**WORK TASK**.
According to the article about credit scores and mortgages, what range of scores falls into the "Poor" category?

**PAGE EXTRACT**.
++++++
Your credit score controls many financial decisions in your life. It also controls whether you remain a renter or become a homeowner. How do you know if your score is high enough for a mortgage? What does high enough even mean? Potential homeowners often ask these questions. We discuss the answers below.
What is the Required Credit Score?
Unfortunately, there’s no magic answer. There isn’t one credit score that renders you a mortgage approval. It’s based on many factors. It’s also a subjective decision. One thing is certain, though, the higher your score, the better your chances of approval.
There are specific categories credit scores fall into:
- Excellent – 750 and above
- Good – 700-749
- Fair – 650-699
- Poor – 600-649
- Bad – Below 600
This is the general rating most lenders use. This doesn’t mean if you have a 698 credit score you instantly fall into the ‘fair’ category. It also doesn’t mean you are ineligible for conventional programs. Lenders look at the big picture, which we discuss below. For now, let’s focus on the credit scores and what you must know.
++++++
**EXTRACTED DATA**.

Calculated properties

orthorhombic YSc4Mg2 (Cmmm) by DFT (r2SCAN) → electronic density of states at the Fermi level N(E_F) 0.84 per eV per atom
monoclinic SnGeSe3 (P21/c) by r2SCAN with spin–orbit coupling → hole-band spin splitting 0.00 meV, valence-band spin-splitting constant 0.00 eV Å, spin splitting of the conduction band 0.00 meV, spin-splitting parameter α of the conduction band 0.00 eV Å
triclinic Tl(NO3)2 (P1) by DFT (r2SCAN) → oxygen 2p occupation number per atom 4.4, DOS-weighted average of E − E_VBM over occupied O 2p states -3.16 eV
monoclinic Na2PaTiS4 (P2/m) by DFT (r2SCAN) → protactinium 6d occupation number per atom 2.7, protactinium 5f occupation number per atom 1.8, centre of gravity of the occupied Pa 5f states with respect to the Fermi energy -1.83 eV, titanium 3d occupation number per atom 2.7, centre of gravity of the occupied Ti 3d states with respect to the Fermi energy -2.18 eV, sulfur 3p occupation number per atom 4.7
Y2MnCo3Ge4 (P-4m2) by DFT (r2SCAN) → shortest Co–Ge bond length 2.31 Å, shortest Mn–Ge bond length 2.53 Å, shortest Y–Ge bond length 3.06 Å
orthorhombic YCo2Al10 (Cmcm) by DFT (r2SCAN) → real part ε_1 of the complex permittivity for 633 nm light -0.24, imaginary part of the dielectric function at 633 nm 35
(H3S)(BF4) (P-1) by r2SCAN with spin–orbit coupling → hole-band spin splitting 0.00 meV, valence-band spin-splitting constant 0.00 eV Å, spin splitting of the conduction band 0.00 meV, spin-splitting parameter α of the conduction band 0.00 eV Å
half-Heusler VCoSn (F-43m) by DFT (r2SCAN) → shortest Co–Sn bond length 2.49 Å, shortest V–Co bond length 2.49 Å
tetragonal Ba2LaTeO6 (I4/m) by DFT (r2SCAN) → barium 5p occupation number per atom 5.9, centre of gravity of the occupied Ba 5p states with respect to the Fermi energy -13.85 eV, lanthanum 5d occupation number per atom 1.3, centre of gravity of the occupied La 5d states with respect to the Fermi energy -5.02 eV, lanthanum 4f occupation number per atom 0.3, centre of gravity of the occupied La 4f states with respect to the Fermi energy -4.16 eV
Gd2PtBr2 (R-3m) by r2SCAN+rVV10 → net magnetic moment μ 3.07 Bohr magnetons per atom
rhombohedral Mg8InBi6 (R-3) by r2SCAN+rVV10 → mean Mg Bader volume 8.5 Å3, mean In Bader volume 26.4 Å3, mean Bi Bader volume 55.0 Å3
monoclinic C7H5BrO2 (P21/c) by r2SCAN+rVV10 → density-of-states mass of conduction electrons 9.3 m_e, conduction-band effective DOS at room temperature 7.1e+20 per cm³, energy difference between the first and second conduction bands 0.00 eV, effective mass (holes) 7.2 m_e, m*_DOS,h 8.5 m_e, effective valence band density of states (300 K) 6.3e+20 per cm³
monoclinic MoP4O12 (C2/c) by r2SCAN+U → second-order elastic constant C46 -15.8 GPa
tetragonal TiPd12Cu3 (P4/mmm) by DFT (r2SCAN) → titanium 3d occupation number per atom 2.6, centre of gravity of the occupied Ti 3d states with respect to the Fermi energy -2.65 eV, palladium 4d occupation number per atom 9.3, centre of gravity of the occupied Pd 4d states with respect to the Fermi energy -2.77 eV, copper 3d occupation number per atom 9.8, centre of gravity of the occupied Cu 3d states with respect to the Fermi energy -2.05 eV
C22H13F (P21) by r2SCAN+rVV10 → E above hull 170 meV/atom, cohesive energy E_c 5.61 eV/atom, ρ 1.48 g/cm³
monoclinic Ti3NiPd3 (C2/m) by DFT (r2SCAN) → magnetisation μ_0M 0.056 T, spin polarization ratio at the Fermi level -4 %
++++++
**SOLUTION FOR THIS PROBLEM**.
600-649